South shares wonderful details of the ripple effects of her life-changing choice, including her humiliation over failing her seamanship midterm (and her determination to subsequently pass it) and her joy as she and her first mate John (a seamanship school buddy who is her polar opposite in every possible way) attempt to navigate Bossanova along the Atlantic coast from Florida to Sag Harbor, New York. During one rough sea encounter she is anxious for her two Jack Russell terriers who aren’t wearing life vests, though she and John are not wearing them either. South also writes about a love affair with Lars, a boat captain, which she says was unexpected given that she had lived as a lesbian for the last 20 years.

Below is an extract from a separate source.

"length_ang": 1.768, "bond_order": 0.44, "charge": -0.62, "hydrogen_bonds_accepted": 1, "angle_from_the_leaving_atom": 88}, {"atoms": "Si2–O9", "group": "OH", "length_ang": 1.751, "bond_order": 0.57, "charge": -0.87, "hydrogen_bonds_accepted": 1, "angle_from_the_leaving_atom": 97}], "other_changing_bonds": [{"atoms": "N6–H27", "length_ang": 1.61, "bond_order": 0.2}, {"atoms": "O11–H31", "length_ang": 1.224, "bond_order": 0.41}, {"atoms": "O12–H27", "length_ang": 1.05, "bond_order": 0.63}, {"atoms": "O12–H31", "length_ang": 1.199, "bond_order": 0.43}]}, {"point": "intermediate 4", "what": "an adduct", "molecules": "Si₃H₁₆N₄OF⁺ + 3 H₂O", "free_energy_at_25_C_kJ_per_mol": {"ωB97M-V": -130.2, "PBE0-D3(BJ)": -117.6, "r²SCAN-D4": -123.1, "LC-ωPBE-D3(BJ)": -129.2, "ωB97M-V in C-PCM": -139.5}, "energy_without_thermal_terms_by_ωB97M-V_kJ_per_mol": -224.4, "centre": "Si2", "centre's_charge": 1.77, "centre's_neighbours": [{"atoms": "Si2–N6", "group": "NH₂(Si), which leaves", "length_ang": 1.982, "bond_order": 0.44, "charge": -0.93, "hydrogen_bonds_accepted": 0}, {"atoms": "Si2–N1", "group": "NH₃", "length_ang": 1.967, "bond_order": 0.45, "charge": -0.75, "hydrogen_bonds_accepted": 0, "angle_from_the_leaving_atom": 172}, {"atoms": "Si2–N3", "group": "NH₃", "length_ang": 1.959, "bond_order": 0.47, "charge": -0.75, "hydrogen_bonds_accepted": 0, "angle_from_the_leaving_atom": 86}, {"atoms": "Si2–N4", "group": "NH(Si)", "length_ang": 1.783, "bond_order": 0.66, "charge": -1.18, "hydrogen_bonds_accepted": 0, "angle_from_the_leaving_atom": 93}, {"atoms": "Si2–F8", "group": "F", "length_ang": 1.713, "bond_order": 0.48, "charge": -0.63, "hydrogen_bonds_accepted": 0, "angle_from_the_leaving_atom": 88}, {"atoms": "Si2–O9", "group": "OH", "length_ang": 1.731, "bond_order": 0.59, "charge": -0.89, "hydrogen_bonds_accepted": 1, "angle_from_the_leaving_atom": 91}]}, {"point": "saddle 5", "what": "Between the two ends of its descents, Si2–N6 breaks.", "unstable_mode_per_cm": "48i", "that_mode_mostly_changes": ["Si2–N6"], "free_energy_at_25_C_kJ_per_mol": {"ωB97M-V": -93.2, "PBE0-D3(BJ)": -80.5, "r²SCAN-D4": -89.2, "LC-ωPBE-D3(BJ)": -88.7, "ωB97M-V in C-PCM": -102.3}, "energy_without_thermal_terms_by_ωB97M-V_kJ_per_mol": -178.2, "centre": "Si2", "centre's_charge": 1.83, "centre's_neighbours": [{"atoms": "Si2–N6", "group": "NH₂(Si), which leaves", "length_ang": 3.095, "bond_order": 0.05, "charge": -1.03, "hydrogen_bonds_accepted": 0}, {"atoms": "Si2–N1", "group": "NH₃", "length_ang": 1.969, "bond_order": 0.46, "charge": -0.76, "hydrogen_bonds_accepted": 0, "angle_from_the_leaving_atom": 77}, {"atoms": "Si2–N3", "group": "NH₃", "length_ang": 1.881, "bond_order": 0.51, "charge": -0.77, "hydrogen_bonds_accepted": 0, "angle_from_the_leaving_atom": 165}, {"atoms": "Si2–N4", "group": "NH(Si)", "length_ang": 1.719, "bond_order": 0.8, "charge": -1.17, "hydrogen_bonds_accepted": 0, "angle_from_the_leaving_atom": 80}, {"atoms": "Si2–F8", "group": "F", "length_ang": 1.66, "bond_order": 0.57, "charge": -0.6, "hydrogen_bonds_accepted": 0, "angle_from_the_leaving_atom": 70}, {"atoms": "Si2–O9", "group": "OH", "length_ang": 1.693, "bond_order": 0.67, "charge": -0.89, "hydrogen_bonds_accepted": 1, "angle_from_the_leaving_atom": 96}]}, {"point": "the products' complex", "molecules": "Si₂H₁₁N₃OF⁺ + SiH₅N + 3 H₂O", "free_energy_at_25_C_kJ_per_mol": {"ωB97M-V": -133.9, "PBE0-D3(BJ)": -127.9, "r²SCAN-D4": -133.0, "LC-ωPBE-D3(BJ)": -131.2, "ωB97M-V in C-PCM": -142.6}, "energy_without_thermal_terms_by_ωB97M-V_kJ_per_mol": -213.3, "centre": "Si2", "centre's_charge": 1.84, "centre's_neighbours": [{"atoms": "Si2–N6", "group": "NH₂(Si), which leaves", "length_ang": 3.941, "bond_order": 0, "charge": -1.0, "hydrogen_bonds_accepted": 1}, {"atoms": "Si2–N1", "group": "NH₃", "length_ang": 1.953, "bond_order": 0.47, "charge": -0.77, 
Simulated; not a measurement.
{"film": "amorphous In–Ga–Zn oxide (In:Ga:Zn = 1:3:6)", "defect": "one added H", "method": "Plane-wave PAW DFT in VASP 6.6.1, with the potentials In_d, Ga_d_GW, Zn, O and H, at 450 eV, in a periodic amorphous cell of about 72 metal atoms, made self-consistent at the one k-point (¼, ¼, ¼). Each run begins with a rough one in PBEsol, which in a charged cell gives a BRMIX warning, as it starts from neutral atoms. Every run is a single point at a structure that r²SCAN relaxed in our DFT code, in a cell that a learned potential had quenched. A defect's structure is a minimum from a search about one site. It needn't be the lowest there, nor its charge the stable one. The cell has one defect for about 100 O, and a uniform background cancels any charge. Its O are matched to the perfect film's by the least movement, which also names any vacant site, and a distance from the defect is from the nearest of that site and its H. r²SCAN and LAK are meta-GGAs, and HSE06 is a screened hybrid. A quadrupole coupling, as NMR sees it, is C_Q = eQV_zz/h, where V_zz is the largest principal value in size of the electric field gradient at the nucleus, with the atoms at rest and no spin. η is that tensor's asymmetry, from 0 to 1, and near 1 the sign of C_Q means little. Q is 2.85783 for ²H, −25.58 for ¹⁷O, 772 for ¹¹⁵In, 107 for ⁷¹Ga and 122 for ⁶⁷Zn, in mb (Pyykkö, Mol. Phys. 116, 1328, 2018), the last good to 8%. The cores are frozen, so their polarisation is left out. The atoms described are any H, any hydroxyl's O, the nearest metal to any H on metal and, where electrons are trapped, the nearby metal or pair of metals whose spheres gain most s electrons in r²SCAN. Beside an H, those must also match the metals that hold the electrons in our DFT code. In a few per cent of traps, the second metal so chosen holds little of them. If that leaves no O or no metal, the most changed one is added, which is that within 4 Å whose 1s level the defect moves most, up or down. In, Ga and Zn count as bonded to O within 2.65, 2.35 and 2.5 Å, and to H within 2.45, 2.2 and 2.25, and H to O within 1.3.", "film's_making": "The film is modelled by 8 cubic, periodic and stoichiometric cells of 154 atoms, with no surface and no hydrogen of their own. A learned potential cooled each from a melt, at 10 K/ps from 1,900 to 700 K, at no pressure. r²SCAN relaxed the cells to zero pressure, though a cube keeps a shear stress of about 1 GPa, and aged them: it put a vacancy (neutral, and +2) or a proton at each O, or a hydride beside each metal atom, relaxed, undid that and relaxed again, and kept any form that was over 0.04 eV lower with no O–O or metal–metal bond. A wider search can still find lower ones. A sputtered or ALD film isn't made so, and its structure may differ.", "known_errors": "Against PySCF's r²SCAN with all electrons in 11 small molecules, the gradients at In, Ga and Zn were on average 10 to 12% too small with the usual potentials, and 2 to 4% with semicore ones, which free the next s and p shells. With either they were about 4% too small at O, and 3% too large at H. In four cells of amorphous InGaZnO₄, semicore potentials raised In's by 10%, Ga's by 9% and Zn's by 4%. No value here is corrected for that. In five defects' cells with the usual potentials, a cutoff of 600 eV or four k-points moved an element's in r²SCAN by under 1% on average. No larger cell was tried, and no second code has repeated a film.", "lab_check": "Against seven measured couplings of Zn, Ga and O in crystalline oxides and hydroxides, r²SCAN's median miss was 20%, which misses our bar of 15%, LAK's 20% and HSE06's 18%. r²SCAN's were 20 to 26% too small at three Ga, 43% at the one Zn, and up to 17% too large at three O. With semicore potentials, which we tried afterwards, its median miss was 18%. We found none at In or H, or in a film.", "series": "Quadrupole couplings: added H atoms in amorphous In–Ga–Zn oxide (In:Ga:Zn = 1:3:6)", "cell": {"name": "cell 3, site 132", "atoms_with_no_defect": "In7 Ga21 Zn42 O84", "side_Å": 12.53, "film's_density_g/cm³": 5.44}, "charge": "−1", "hydrogen_is": "a hydroxyl", "atoms_within_4_Å_of_the_defect_or_described_below,_by_their_numbers_in_this_cell,_xyz_in_Å": "H 154: 0.00 0.00 0.00; O 70: 0.32 0.52 0.75; O 132: 0.62 -1.63 -1.42; Zn 60: -1.14 1.15 1.91; Zn 69: 1.00 -1.04 2.12; In 5: 2.35 1.25 0.29; O 94: 2.57 -0.90 0.80; O 77: -2.08 -1.89 -0.64; Ga 10: 1.72 -0.54 -2.36; O 146: -1.65 -0.63 2.43; Zn 40: -1.76 -2.11 1.23; O 78: 0.23 -2.68 1.37; Zn 59: 1.71 -2.58 0.00; O 97: 0.52 0.74 -2.98; Ga 27: -0.82 -2.74 -1.60; O 102: -2.40 1.55 -1.85; O 92: 3.05 0.50 -1.58; In 3: -1.38 3.20 -0.38; Zn 33: -1.41 0.59 -3.18; O 110: 1.82 2.86 -1.22; O 115: 2.33 2.59 1.91", "about_this_form": ["In r²SCAN this form's highest filled level lies over the conduction edge or within 0.3 eV of it, so in a larger cell the band may take its electrons.", "Its H is bonded as at charge +1, and metals nearby trap the two further electrons. In HSE06 such forms nearly always lie over their site's form at +1, even with the Fermi level at the conduction edge.", "The film doesn't go back once this defect is undone, so its changes include a lasting rearrangement."], "nuclei": [{"nucleus": "²H of atom 154", "is": "a hydroxyl's H", "neighbours_(and_how_many_O_each_metal_has)": "nearest O at 0.974 and 2.25 Å; its O has Zn at 1.97 Å (4 O), Zn at 2.18 Å (4 O), In at 2.20 Å (6 O)", "C_Q_MHz": {"r²SCAN": 0.276, "LAK": 0.276, "HSE06": 0.277}, "η": {"r²SCAN": 0.05, "LAK": 0.05, "HSE06": 0.06}}, {"nucleus": "¹⁷O of atom 70", "is": "a hydroxyl's O", "neighbours_(and_how_many_O_each_metal_has)": "Zn at 1.97 Å (4 O), Zn at 2.18 Å (4 O), In at 2.20 Å (6 O); H at 0.974 Å", "from_the_defect_Å": 0.97, "in_the_perfect_film": "Zn at 1.90 Å (4 O), In at 2.07 Å (5 O), In at 2.11 Å (5 O)", "moved_from_there_Å": 1.47, "in_the_perfect_film_in_r²SCAN": {"C_Q_MHz": 5.98, "η": 0.52}, "C_Q_MHz": {"r²SCAN": -6.2, "LAK": -6.55, "HSE06": -6.25}, "η": {"r²SCAN": 0.72, "LAK": 0.64, "HSE06": 0.75}}, {"nucleus": "¹¹⁵In of atom 3", "is": "a metal with a share of the trapped electrons", "neighbours": "O at 2.23, 2.26, 2.33 and 2.43 Å; nearest metal Zn at 2.97 Å", "from_the_defect_Å": 3.5, "in_the_perfect_film": "O at 2.07, 2.14, 2.14, 2.18 and 2.22 Å; nearest metal Zn at 3.04 Å", "moved_from_there_Å": 0.22, "s_electrons_gained_in_r²SCAN": 0.26, "in_the_perfect_film_in_r²SCAN": {"C_Q_MHz": 261, "η": 0.67}, "C_Q_MHz": {"r²SCAN": -240, "LAK": -250, "HSE06": -262}, "η": {"r²SCAN": 0.51, "LAK": 0.47, "HSE06": 0.48}}], "other_atoms_within_4_Å": {"columns": "the atom (and its neighbours), its distance from the defect in Å, C_Q in MHz in the perfect film in r²SCAN, the same here in r²SCAN, LAK and HSE06, and η here in r²SCAN", "rows": ["O 132 (Ga2Zn) 2.25 5.51 -4.78 -4.51 -4.99 0.92", "Zn 60 (4 O) 2.51 22.0 26.0 26.4 26.9 0.79", "Zn 69 (4 O) 2.56 33.1 25.9 26.3 -26.5 0.97", "In 5 (6 O, was 5 O) 2.68 -164 -198 -198 -207 0.67", "O 94 (InZn3, was InZn2) 2.84 4.57 4.42 4.21 4.55 0.40", "O 77 (GaZn2) 2.88 3.82 3.93 3.66 4.10 0.68", "Ga 10 (4 O) 2.98 19.4 19.5 19.5 20.0 0.34", "O 146 (GaZn2, was GaZn3) 3.01 3.28 4.14 3.78 4.33 0.56", "Zn 40 (4 O) 3.02 18.8 19.7 20.1 20.1 0.93", "O 78 (Zn4) 3.02 -2.80 -3.13 -2.94 -3.25 0.36", "Zn 59 (4 O) 3.10 -18.1 -17.5 -17.9 -18.2 0.31", "O 97 (Ga2Zn) 3.11 5.57 5.59 5.22 5.81 0.12", "Ga 27 (4 O) 3.28 18.5 19.1 19.1 19.9 0.49", "O 102 (InZn3) 3.40 3.05 -2.59 -2.49 -2.77 0.56", "O 92 (InGaZn2) 3.47 2.81 3.90 3.76 4.01 0.34", "Zn 33 (4 O) 3.53 31.7 32.9 33.5 33.5 0.31", "O 110 (In2Ga) 3.61 5.41 5.55 5.19 5.93 0.48", "O 115 (InGaZn) 3.97 5.68 5.42 5.04 5.65 0.69"]}, "run_times": ["r²SCAN ground state, with core levels and field gradients, in VASP, 2 runs (154 to 155 atoms): 355 to 545 s each on 16 vCPUs (AMD EPYC).", "LAK ground state, with core levels and field gradients, in VASP (155 atoms): 673 s on 16 vCPUs (Intel Xeon).", "HSE06 ground state, with core levels and field gradients, in VASP (155 atoms): 2,818 s on 16 vCPUs (Intel Xeon)."]}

South’s book is a terrific, breezy, entertaining read. It’s easy to understand why she was such a successful editor she brings those same skills to her writing as she subtly compares her time on the water as a metaphor for navigating life’s challenges as we age and the choices we make to survive, thrive and flourish. The Cure for Anything Is Salt Water is in some ways similar to Frances Mayes’ Under the Tuscan Sun: Both authors, at crossroads in their lives, stepped outside their comfort zones, took chances and became happier and more complete for that road or, in the case of South, waterway taken.

Alas, Susan Rucci suffers from seasickness; her cure for her own midlife crisis will have to be found on land.